*** Page excerpt ***
When the central government hoped to squeeze further growth spurts from exports by holding its currency from appreciating too fast and offering more subsidies to the exporters, it also found that the country's cheap labor – its trump card – had become not as cheap as before.
Economists said China has arrived at its "Lewis turning point," a period in development when an economy shifts from a labor surplus to a labor shortage and wages start to rise faster, and now it will have to turn to increased efficiency and productivity for further growth.
"We are now paid 50 yuan ($7) a day, but we think 60 yuan ($8.80) is a fair level for us," Zhao told his men. "An ordinary brick-layer at my hometown can already earn 60 yuan for a day's work."
In 2004, when he first came to Beijing for some odd jobs, Zhao said he could only expect 25 yuan ($3.65) a day.
"The (Lewis) turning point is coming. And the increasing labor shortage and the rising workers' pay will eventually push China to recast its industrial structure," said Cai Fang, head of the Institute of Population and Labor Economics with the Chinese Academy of Social Sciences.
Beijing responding
Cai said the size of China's labor supply will peak at 2015 and after that, China's labor force between the ages of 16 to 64 will start to decline.
The central government is hearing the alarm and promising to raise workers' incomes, which usually make up less than 10 percent of a typical Chinese firm's operating cost, compared with about 50 per-cent in developed countries.
*** End of Page excerpt ***
• _Exercise instructions_:
State the year in which Cai says the size of China's labor supply will peak, according to the excerpt on China's rising labor costs.
*** Input data ***
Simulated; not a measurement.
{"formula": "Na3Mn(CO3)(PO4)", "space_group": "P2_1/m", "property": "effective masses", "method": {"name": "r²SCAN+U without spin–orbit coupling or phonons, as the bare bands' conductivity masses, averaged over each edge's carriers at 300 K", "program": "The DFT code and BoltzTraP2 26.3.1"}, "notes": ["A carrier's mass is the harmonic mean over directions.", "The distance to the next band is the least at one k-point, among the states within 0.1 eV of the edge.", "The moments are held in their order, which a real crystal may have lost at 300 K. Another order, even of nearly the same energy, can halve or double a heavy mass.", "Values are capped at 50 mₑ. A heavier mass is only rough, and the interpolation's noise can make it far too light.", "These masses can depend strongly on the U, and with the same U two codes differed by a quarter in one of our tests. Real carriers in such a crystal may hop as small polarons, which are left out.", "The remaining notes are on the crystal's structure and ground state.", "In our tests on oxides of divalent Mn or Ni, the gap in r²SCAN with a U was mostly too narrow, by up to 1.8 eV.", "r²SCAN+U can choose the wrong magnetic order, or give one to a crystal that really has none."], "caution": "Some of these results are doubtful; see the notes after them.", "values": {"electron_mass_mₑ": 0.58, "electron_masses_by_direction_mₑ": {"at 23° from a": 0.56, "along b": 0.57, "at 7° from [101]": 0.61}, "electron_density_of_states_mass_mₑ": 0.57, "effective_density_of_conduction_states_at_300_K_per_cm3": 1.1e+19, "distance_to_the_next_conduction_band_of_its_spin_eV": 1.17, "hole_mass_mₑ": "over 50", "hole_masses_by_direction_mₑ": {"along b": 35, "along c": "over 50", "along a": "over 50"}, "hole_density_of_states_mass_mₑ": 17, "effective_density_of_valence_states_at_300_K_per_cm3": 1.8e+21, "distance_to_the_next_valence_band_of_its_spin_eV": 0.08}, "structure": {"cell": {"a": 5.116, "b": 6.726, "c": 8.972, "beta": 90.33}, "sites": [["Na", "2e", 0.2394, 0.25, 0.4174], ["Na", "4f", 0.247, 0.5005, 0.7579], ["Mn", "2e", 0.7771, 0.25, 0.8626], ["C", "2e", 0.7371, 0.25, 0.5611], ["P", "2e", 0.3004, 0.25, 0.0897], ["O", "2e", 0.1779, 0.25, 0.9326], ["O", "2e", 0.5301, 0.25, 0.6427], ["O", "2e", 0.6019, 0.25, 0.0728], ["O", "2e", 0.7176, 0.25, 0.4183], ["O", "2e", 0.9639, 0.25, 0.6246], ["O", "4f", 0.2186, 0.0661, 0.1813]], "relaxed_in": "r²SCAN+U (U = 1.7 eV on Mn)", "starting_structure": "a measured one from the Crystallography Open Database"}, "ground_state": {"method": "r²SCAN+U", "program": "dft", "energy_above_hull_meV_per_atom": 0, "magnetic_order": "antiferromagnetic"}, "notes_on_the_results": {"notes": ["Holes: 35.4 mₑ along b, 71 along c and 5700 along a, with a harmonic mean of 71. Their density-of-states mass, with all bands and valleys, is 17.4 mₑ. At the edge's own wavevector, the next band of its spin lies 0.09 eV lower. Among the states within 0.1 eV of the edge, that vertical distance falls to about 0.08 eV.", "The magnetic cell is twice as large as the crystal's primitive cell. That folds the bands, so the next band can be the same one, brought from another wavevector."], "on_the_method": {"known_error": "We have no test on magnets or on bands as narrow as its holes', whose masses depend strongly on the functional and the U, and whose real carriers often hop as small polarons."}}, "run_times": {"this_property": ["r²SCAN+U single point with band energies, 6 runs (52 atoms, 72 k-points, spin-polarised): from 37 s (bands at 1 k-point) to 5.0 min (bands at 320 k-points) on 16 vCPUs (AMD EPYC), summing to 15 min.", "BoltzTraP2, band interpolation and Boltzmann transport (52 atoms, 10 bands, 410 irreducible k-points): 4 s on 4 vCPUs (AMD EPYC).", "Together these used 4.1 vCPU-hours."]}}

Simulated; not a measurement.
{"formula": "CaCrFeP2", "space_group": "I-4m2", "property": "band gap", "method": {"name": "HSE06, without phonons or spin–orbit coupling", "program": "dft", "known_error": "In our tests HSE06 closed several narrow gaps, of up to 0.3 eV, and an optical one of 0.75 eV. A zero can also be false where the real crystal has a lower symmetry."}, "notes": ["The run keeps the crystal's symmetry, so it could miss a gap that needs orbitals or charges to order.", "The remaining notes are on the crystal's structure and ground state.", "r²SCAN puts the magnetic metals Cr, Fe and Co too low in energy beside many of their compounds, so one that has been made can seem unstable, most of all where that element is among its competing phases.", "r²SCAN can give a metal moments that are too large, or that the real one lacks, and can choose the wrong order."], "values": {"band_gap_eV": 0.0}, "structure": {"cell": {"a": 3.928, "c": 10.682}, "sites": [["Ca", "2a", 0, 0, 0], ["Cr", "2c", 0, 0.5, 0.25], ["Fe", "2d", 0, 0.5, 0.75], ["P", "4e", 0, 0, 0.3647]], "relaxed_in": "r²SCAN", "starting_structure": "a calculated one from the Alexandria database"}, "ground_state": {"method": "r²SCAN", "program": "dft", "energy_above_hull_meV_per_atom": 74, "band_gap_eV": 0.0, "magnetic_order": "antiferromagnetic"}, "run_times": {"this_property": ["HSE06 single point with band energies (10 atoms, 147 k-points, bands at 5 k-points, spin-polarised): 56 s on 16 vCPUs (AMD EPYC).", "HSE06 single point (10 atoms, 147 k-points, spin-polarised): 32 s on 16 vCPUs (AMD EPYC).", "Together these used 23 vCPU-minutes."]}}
*** End of Input data ***
• _Response_:
2015